Reputation: 1541
I have two csv files A and B. A is the master repository. I need to read those files, map the records of B to A and save the mapped records to another file. The class to hold records is, say Record. The class to hold the matched records is, say, RecordMatch.
class Record
{
string Id;
string Name;
string Address;
string City;
string State;
string Zipcode;
}
class RecordMatch
{
string Aid;
string AName;
string Bid;
string BName;
double NameMatchPercent;
}
The mapping scenario goes thus : First, against each record of B, the records of A are filtered using state, city and then zipcode. The records of A thus filtered are then compared with the record of B. This comparison is between the name field, and is a best-match comparison using a fuzzy string algorithm. The best match is selected and saved.

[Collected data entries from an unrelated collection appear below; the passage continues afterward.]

ML-r2SCAN gives orthorhombic As9Ca4Fe10Ge6Pt6 (space group #38) a spin polarisation of current of 24 %. ML-r2SCAN predicts that orthorhombic Ge2NiZr (space group #60) has a spin polarisation of current of 8 %. ML-r2SCAN gives cubic Ru2Zn (space group #227) a spin polarisation of current of 2 %. ML-r2SCAN predicts that monoclinic CoCu2La6 (space group #14) has a spin polarisation of current of 2 %. ML-r2SCAN predicts that orthorhombic Cu2Mn7Te2 (space group #44) has a spin polarisation of current of 14 %. ML-r2SCAN predicts that orthorhombic Al12BiCu5 (space group #71) has a spin polarisation of current of 13 %. ML-r2SCAN gives tetragonal Al2B2Co5Ga (space group #127) a spin polarisation of current of 12 %. ML-r2SCAN predicts that tetragonal Au2CoMn (space group #119) has a spin polarisation of current of 64 %. ML-r2SCAN predicts that tetragonal Ag3Au2Ir5Nb10 (space group #123) has a spin polarisation of current of 6 %. ML-r2SCAN+U predicts that monoclinic CrO4Rh (space group #14) has a spin polarisation of current of 98 %. ML-r2SCAN predicts that tetragonal CoGaMnTi (space group #99) has a spin polarisation of current of 31 %. ML-r2SCAN predicts that monoclinic Bi6FeRu (space group #12) has a spin polarisation of current of 11 %. ML-r2SCAN gives Y3Mg3PdCuAu (space group P-6) a spin polarisation of current of 6 %. ML-r2SCAN gives orthorhombic CuIrNi2 (space group #65) a spin polarisation of current of 13 %. ML-r2SCAN gives cubic BeMo2 (space group #227) a spin polarisation of current of -2 %. ML-r2SCAN predicts that TaAl4Co5Pd8 (space group I4/mcm) has a spin polarisation of current of 45 %. ML-r2SCAN predicts that orthorhombic InLaNi2 (space group #51) has a spin polarisation of current of 3 %. ML-r2SCAN predicts that rhombohedral IrLaNi5Si2Zn (space group #166) has a spin polarisation of current of 16 %. ML-r2SCAN gives tetragonal Al6Fe2Rh3Sc5 (space group #140) a spin polarisation of current of 14 %. ML-r2SCAN predicts that orthorhombic Fe3Pd5 (space group #65) has a spin polarisation of current of 62 %. ML-r2SCAN+U predicts that trigonal AgKLaNi2O7 (space group #156) has a spin polarisation of current of 99 %. ML-r2SCAN+U gives BaMgCd4IrWO16 (space group P3m1) a spin polarisation of current of 58 %. ML-r2SCAN gives tetragonal Co3CuTi2 (space group #123) a spin polarisation of current of 24 %. ML-r2SCAN predicts that hexagonal Cu2IrNi6 (space group #187) has a spin polarisation of current of 41 %.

# ML estimates for real and hypothetical materials (not simulated directly)

Crystal  Space group  Case  Method  Remark  Result
ZnO  P63mc  Ho on Zn's site  ML-HSE06 hybrid DFT  further charges may be stable; 4f levels left out  transition level above valence band (+1/0) 2.5 eV
Ni3Ge/InAlAs2 (001) interface  -  -  ML-r2SCAN meta-GGA  -  interface energy 1.1 J/m²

A fitted model's guesses for materials that may not exist (not first-principles results):

ML-r2SCAN gives a dilute La solute in Ag (Fm-3m) a solution energy referenced to the solute's elemental chemical potential of 0.0 eV.
ML-r2SCAN+rVV10 predicts that a dilute Au solute in C (P6$_{3}$/mmc) has a solution energy referenced to the solute's elemental chemical potential of 7.2 eV.
ML-r2SCAN+rVV10 gives a dilute Sn solute in Bi (R-3m) a solution energy referenced to the solute's elemental chemical potential of 0.2 eV.
ML-r2SCAN gives a dilute Ru solute in Al (Fm$\bar{3}$m) a solution energy referenced to the solute's elemental chemical potential of -1.8 eV.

Predictions of a model fitted to DFT for possibly hypothetical materials (not simulated directly):

Calculations on Y0.5Bi0.5Al0.5Lu0.5O3/CaTiO3 on SrTiO3(001) with an ML model of a dielectric-dependent hybrid with spin–orbit coupling (remark: this method failed a lab check) yield a hole barrier from the first layer into the second of 1.1 eV. Calculations on the TaB2/Si(110) contact, with interfacial Ir with ML-r2SCAN yield an interface energy of 0.6 J/m². With ML-r2SCAN+U, we obtain for PbPa2O6 (space group P-3m1) a bulk modulus of 147 GPa. With ML-r2SCAN, we obtain for HoCoFeCP (space group C2/m) (remark: 4f levels left out) an estimated band gap of 0.0 eV. Calculations on amorphous Fe-Si-P (30 at.% Si and 19 at.% P, balance Fe) with ML-r2SCAN (remark: a learned potential made the glass; the modulus is about 15% above a fully relaxed glass's) yield a Young's modulus of 175 GPa. Calculations on KrF2(112) grown on LaSeF(10-12) with ML-r2SCAN+rVV10 with HSE06 band edges yield a valence offset (film less substrate) of -2.4 eV. Calculations on Co5S6 (space group Fm-3m) with ML-r2SCAN yield a plasma frequency of 1.8 eV. Calculations on C18H11IN2O (space group P-1) with ML-r2SCAN+rVV10 yield an estimated band gap of 2.2 eV.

Formula  Theory  Remark  Hole barrier from the first layer into the second [eV]
β-Al0.5In0.5GaO3/β-Al0.75In0.25GaO3 on β-Al1.25In0.5Ga0.25O3(001)  an ML model of a dielectric-dependent hybrid + spin-orbit coupling  this method failed a lab check  0.23
PbZrO3/CaZrO3 interface grown on SrZr0.5Hf0.5O3(001)  an ML model of a dielectric-dependent hybrid + spin-orbit coupling  this method failed a lab check  1.19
{"formula": "trigonal As2Co2HfTa3", "sg": "P3m1", "xc": "ML-r2SCAN", "ratio of bulk to shear moduli (K/G)": 1.87}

The string matching algorithm will give a percentage of match. Thus, the best result out of all the matches have to be selected.
Now that I tried my best to explain the scenario, I will come to the design issue. My initial design was to make a Mapper class, which will be something as below :
class Mapper
{
List<Record> ReadFromFile(File);
List<Record> FilterData(FilterType);
void Save(List<Record>);
RecordMatch MatchRecord(Record A, Record B);
}
But looking at the design, it simply seems to be a class wrapper over some methods. I dont see any OO design in it. I also felt that the Match() belongs more to the Record class than the Mapper class.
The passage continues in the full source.